This is a list, in no particular order, why I love PostgreSQL. Note that many of these things are far better explained in the excellent documentation of PgSQL, so you can look up things there.
- First, PgSQL takes types seriously. Data is typed from the outset and you need to convert data to match the given type. This means we rule out dates like '2009-02-31' by default. MySQL fails this blatantly for instance. Also, it allows us to import data into a typed language fairly easily as soon as we have a type mapping defined.
- PgSQL has TOAST-storage. This includes several techniques like compression and out-of-line storage. What this means is that you can process data faster since disk I/O is what tend to kill database performance as soon as your data get beyond 'fits-in-memory'.
- PgSQL can do partial indexes. I keep partial indexes on unprocessed data. Hence, even if the table contains billions of rows, I can quickly grab the unprocessed records and process them. I also keep some partial indexes around for performance.
- PgSQL does bitmap index scans. This can combine several indexes into a bitmap telling the system what rows or pages to retrieve. Again, it lowers the amount of disk I/O needed to access data. Wonderful for complex queries.

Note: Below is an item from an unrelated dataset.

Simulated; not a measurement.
{"formula": "RbTmP4O12", "space_group": "P2_1/c", "property": "point defect", "of": {"defect": "Zr on Tm's site"}, "method": {"name": "r²SCAN supercell at one k-point, searched from several starting structures in PBEsol, corrected for its size, and set against HSE06's band edges", "program": "VASP 6.6.1, with our DFT code for the band edges and the permittivity, and pydefect 0.10.1 for the correction"}, "notes": ["Charges from +1 to −3 were calculated, in a supercell of 72 atoms whose images lie 8.8 Å apart. There, at one mean-value k-point, away from Γ, VASP relaxed 20 defect structures with PBEsol, and then, with r²SCAN, the best at each charge that the defect held. A relaxation stops, often at its first step in the second functional, once it is predicted to gain under 4 meV more in the first or 8 meV in the second, and that gain is counted. One that runs out of steps may have up to 50 meV left. The size correction (after Kumagai and Oba) uses a static permittivity of 6.1 to 7.3 by axis.", "Only the nearest neighbours are listed, so longer bonds may be left out.", "The remaining notes are on the crystal's structure and ground state.", "Tm is calculated as trivalent, with its 4f electrons held in the core, so their moment and levels are left out. Its PAW file is pslibrary's, regenerated with an added f projector that was set by agreement with VASP.", "Tm's empty 4f level may really lie below the conduction band, and narrow the gap.", "The gap in r²SCAN is usually too narrow, unless a real 4f level lies inside it."], "caution": "Some of these results are doubtful; see the notes after them.", "values": {"stable_charges": null, "transition_levels": null, "formation_energy_with_fermi_level_at_valence_band_top_eV": null, "formation_energy_with_fermi_level_in_mid_gap_eV": null}, "structure": {"cell": {"a": 10.199, "b": 8.793, "c": 12.685, "beta": 124.13}, "sites": [["Rb", "4e", 0.2331, 0.0629, 0.0428], ["Tm", "4e", 0.3158, 0.7278, 0.8176], ["P", "4e", 0.0248, 0.0241, 0.2802], ["P", "4e", 0.1985, 0.6128, 0.0247], ["P", "4e", 0.3272, 0.1708, 0.3685], ["P", "4e", 0.3906, 0.0919, 0.7424], ["O", "4e", 0.0364, 0.5508, 0.9011], ["O", "4e", 0.0737, 0.5868, 0.7191], ["O", "4e", 0.1349, 0.5933, 0.3016], ["O", "4e", 0.1555, 0.1571, 0.3455], ["O", "4e", 0.1634, 0.7146, 0.0997], ["O", "4e", 0.269, 0.0469, 0.5967], ["O", "4e", 0.2807, 0.2102, 0.756], ["O", "4e", 0.2973, 0.6727, 0.9818], ["O", "4e", 0.3719, 0.0256, 0.3367], ["O", "4e", 0.4249, 0.5427, 0.325], ["O", "4e", 0.4317, 0.2437, 0.4949], ["O", "4e", 0.4745, 0.6773, 0.7429]], "relaxed_in": "r²SCAN", "starting_structure": "a calculated one from the Materials Project"}, "ground_state": {"method": "r²SCAN", "program": "our DFT code", "energy_above_hull_meV_per_atom": 0, "magnetic_order_without_4f_moments": "none"}, "notes_on_the_results": {"notes": ["The band edges are HSE06's, by our DFT code, 7.6 eV apart. Aligned by the mean electrostatic potential, HSE06's valence-band top lies 0.85 eV below r²SCAN's, and its conduction-band bottom 0.32 eV above r²SCAN's, whose gap is 6.42 eV with the supercell's settings. The 4f electrons of Tm are held in the core, so any band edge, level or trapping that they would bring is left out. Unless it is said below, a deep level stays put while those edges move, so its depth changes by that edge's shift.", "The defect's levels aren't settled, since at a charge of −3 the whole cell rearranged. Started from the same rearrangement, the perfect supercell gains nothing that matters in PBEsol, so the rearrangement is the defect's own, and reaches too far for this cell.", "The study goes on without counting those runs of the defect, so none of the numbers below is settled. That leaves no calculated state at a charge of −3, though one there may be stable. It may lie far lower, so any formation energy below may be far too high, and any charge beyond those that were calculated is a guess. As the Fermi level rises through the gap, the defect's charge goes from +1 to 0. (+1/0) lies 5.32 eV above the valence-band top and 2.26 eV below the conduction-band bottom. A missing state could only deepen the donor level.", "At a charge of +1, it has 8 O at 2.16 to 2.29 Å, where Tm had 8 O at 2.25 to 2.39 Å. At a charge of 0, with one unpaired electron and 96% of the atoms' spin on one Zr, it has 8 O at 2.24 to 2.36 Å, where Tm had 8 O at 2.25 to 2.39 Å.", "Formation energy, not settled: 0.28 eV with the Fermi level in mid-gap (−3.50 eV at the valence-band top and 1.82 eV at the conduction-band bottom), under the conditions of growth that favour the defect most, with chemical potentials, counted from the elements at 0 K, of −7.28 eV for Zr and −8.60 eV for Tm, in equilibrium with elemental P, solid RbPO₃ from the Materials Project, solid ZrP₂O₇ (structure by analogy) and solid ZrP₄O₁₂ from the Materials Project. Where the energy is below zero, the defect would form until it had moved the Fermi level.", "At a charge of 0 the defect can capture a hole from the valence-band top, which frees 5.32 eV. Its luminescence isn't settled, since its levels aren't, so these numbers are only for information. The atoms then move, by 2.9 amu^½ Å in mass-weighted distance, and give 0.98 eV to phonons, so the emission peaks at 4.34 eV. Of that relaxation, 0.44 eV is the correction for the cell's size, mostly for the ions' polarisation beyond it. The motion and its forces are only those within the cell. By the forces that set off that motion, the phonons' mean energy is 96 meV, and so the Huang–Rhys factor is 10. That makes the band 0.72 eV wide at half its height in the cold, and 0.74 eV at 300 K. The two states' parabolas cross 4.8 eV up, which is the classical barrier to capture without light. Any error in HSE06's gap passes into these energies.", "At a charge of −3 at least one starting structure didn't settle, or rearranged the whole cell, and is left out. Where Zr has a partly filled d or f shell, its levels are less sure, since r²SCAN misplaces such a shell.", "These further numbers aren't settled. A state at a charge of −3 isn't counted, since the whole cell rearranged. If it is counted, then by r²SCAN's own states, at +1, 0, −1 and −3, (0/−3) lies 1.87 eV below the conduction-band bottom."], "on_the_method": {"known_error": "Twenty donors' levels were 0.15 eV from measured ones on average, but the seven deeper than 0.1 eV were 0.4 off and the worst 1.4; formation energies were 0.5 eV off for Schottky and Frenkel pairs, nearly all in halides, and a like calculation of neutral oxygen vacancies was 0.8 eV off."}}, "run_times": {"this_property": ["Our DFT code, r²SCAN single point (72 atoms, 18 k-points): 15 s on 16 vCPUs (AMD EPYC).", "Our DFT code, HSE06 single point with band energies (72 atoms, 8 k-points, bands at 1 k-point): 6.5 min on 32 vCPUs (Intel Xeon).", "Our DFT code, r²SCAN single point with band energies (72 atoms, 24 k-points, bands at 4 k-points): 28 s on 16 vCPUs (Intel Xeon).", "Our DFT code, r²SCAN DFPT Γ-point phonons, permittivity and Born charges with their ground state (72 atoms, 18 k-points): 2.2 h on 16 vCPUs (AMD EPYC).", "pydefect, finite-size charge corrections, 24 runs: 2 to 4 s each on 4 vCPUs (Intel Xeon), summing to 73 s.", "Its runs, timed or not, include those on the perfect crystal, and any on an element, but not those behind its hull of competing phases."]}}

- PgSQL uses Multi-version concurrency control (MVCC). This means you can do backups of your database without having to worry too much about what happens while you take the backup. It also means you can be sure that your ACID compliance is done correctly without affecting the performance of individual queries.
- You can disable autocommit by default in the psql client. No more accidentially destroying data.
- Data Definitions (the DDL) are transaction safe! You can undo an ALTER TABLE statement if it goes wrong. It makes data manipulation into a blissful operation: Alter the table, CREATE VIEW to get the old view of the data back. COMMIT the transaction. You can do this on a live system, which is wonderful.
- Need to add millions of rows? Use the COPY command (or its psql client \copy cousin). It is a lot faster than INSERT INTO for large amounts of data. My work desktop machine with an old SATA disk imports millions of (rather large) rows in a matter of minutes. This including raising a couple of indexes on the data.
- Need to export data? CREATE TEMPORARY TABLE export ( ... ), fill it with a SELECT statement, fire up COPY. Done. I've built many reports directly in the guts of the psql prompt with a couple of VIEWs and this technique.
- PgSQL is fast, especially for complex queries. This is especially true for recent PostgreSQL releases, where performance was the optimization target. And it paid off. Combine it with a query cache or a dedicated key-value store and you have a very stable, robust and fast platform which can scale to thousands of simultaneous users.
- Built-in full-text-search. I've used this to answer search queries from users on the data with ease.
And I get to combine PgSQL with Ocaml, awk and R. Don't underestimate the data manipulation power of awk, it is extremely fast.